■ Supplied passage:

It is well known that China has both an authoritarian government and a tremendous environmental challenge. Less widely recognized, at least outside the community of Asian Studies scholars, is that over the last three decades the Chinese central government has pushed, albeit with varying degrees of enthusiasm, to establish a stronger and more comprehensive legal system. Rachel Stern’s important new book examines the relationship among these three elements: authoritarianism, pollution, and the legal system. Seeking to tease out how the three influence one another, Stern offers a succinct, insightful analysis of the role of environmental litigation in China. Based on extensive field research in China involving more than 170 interviews and the review of dozens of environmental legal cases, Stern’s work is a highly engaging portrayal of the legal system in action that simultaneously addresses questions of fundamental importance to Chinese politics and environmental protection. While scholars and graduate students are the book’s main audience, the cogent prose and deft use of examples make this book accessible to a far wider range of readers than the typical academic study. Upper-level undergraduate students and those with a general interest in China or law and society will find this book a valuable read.

■ Exercise:
Check each statement against the review of Rachel Stern's book and answer yes if the review agrees with it or no if it does not, quoting the deciding words each time. (a) Stern's field research in China involved fewer than 100 interviews. (b) The main audience of the book is scholars and graduate students. (c) The Chinese central government's push for a stronger legal system was equally enthusiastic throughout.

■ Supplied data:
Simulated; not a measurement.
{"formula": "Y2NiSi", "space_group": "Amm2", "property": "electric field gradients and quadrupole couplings", "method": {"name": "r²SCAN", "program": "our DFT code", "known_error": "In our tests on 74 crystals, 83 quadrupole couplings of various elements lay typically 10% from the measured ones, and within 25% four times in five, though small ones can be far off."}, "notes": ["The gradients are for atoms at rest. Vzz is the tensor's principal value of largest size. A coupling is the size of eQVzz/h, for the isotope's tabulated quadrupole moment Q (Stone, IAEA, INDC(NDS)-0833, 2021). A site's number counts its element's sites in the structure's order.", "The gradient at Ni is less sure than the known error says. In our repeats of gradients over 0.3 × 10²¹ V/m² that passed our other checks, our DFT code's and VASP's sizes differed by over a quarter at 17 of 48 sites of Ni and 12 of 44 of Ir, against 4% of all others."], "caution": "Some of these results are doubtful; see the notes after them.", "structure": {"cell": {"a": 4.041, "b": 3.984, "c": 10.626}, "sites": [["Y", "2a", 0, 0, 0], ["Y", "2b", 0.5, 0, 0.2781], ["Ni", "2a", 0, 0, 0.7031], ["Si", "2b", 0.5, 0, 0.5722]], "relaxed_in": "r²SCAN", "starting_structure": "a calculated one from the Alexandria database"}, "values": {"sites": {"Y1": {"Vzz_1e21_V_per_m2": 1.95, "asymmetry": 0.25}, "Y2": {"Vzz_1e21_V_per_m2": -1.75, "asymmetry": 0.64}, "Ni": {"Vzz_1e21_V_per_m2": 5.8, "asymmetry": 0.56, "Vzz_axis": "along b", "isotope": "61Ni", "quadrupole_coupling_size_MHz": 22.7, "highest_NQR_line_MHz": 11.9}, "Si": {"Vzz_1e21_V_per_m2": -0.9, "asymmetry": 0.59}}}, "ground_state": {"method": "r²SCAN", "program": "our DFT code", "energy_above_hull_meV_per_atom": 44, "magnetic_order": "none"}, "notes_on_the_results": {"notes": ["By Löwdin's projections, Ni's d orbitals hold 8.87 electrons, and dxy + dx²−y² − (dxz + dyz)/2 − dz² is −0.05, with z along the axis of Vzz. These counts move charge from anions to cations, so they compare only between sites with like neighbours, and to about 0.03 electron. A positive imbalance makes Vzz more positive, but uneven p orbitals, which aren't counted, often outweigh it.", "At Y1, Y2 and Si, a coarser mesh of k-points may change the gradient by up to a quarter, or by 0.04 × 10²¹ V/m² where it is small.", "The remaining notes are on the crystal's structure and ground state.", "Another structure of this formula, one from Alexandria in space group P2_1/m, lies 11 meV per atom below the crystal."]}, "run_times": {"this_property": ["Our DFT code, r²SCAN single point with electric field gradients, 2 runs (4 atoms): 23 s (4,608 k-points) and 43 s (12,160 k-points) on 16 vCPUs (Intel Xeon).", "Our DFT code, r²SCAN single point (4 atoms, 2,646 k-points): 75 s on 4 vCPUs (Intel Xeon).", "Together these used 23 vCPU-minutes."]}}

■ Answer to the exercise:
(a) No: "more than 170 interviews"
(b) Yes: "scholars and graduate students are the book’s main audience"
(c) No: "albeit with varying degrees of enthusiasm"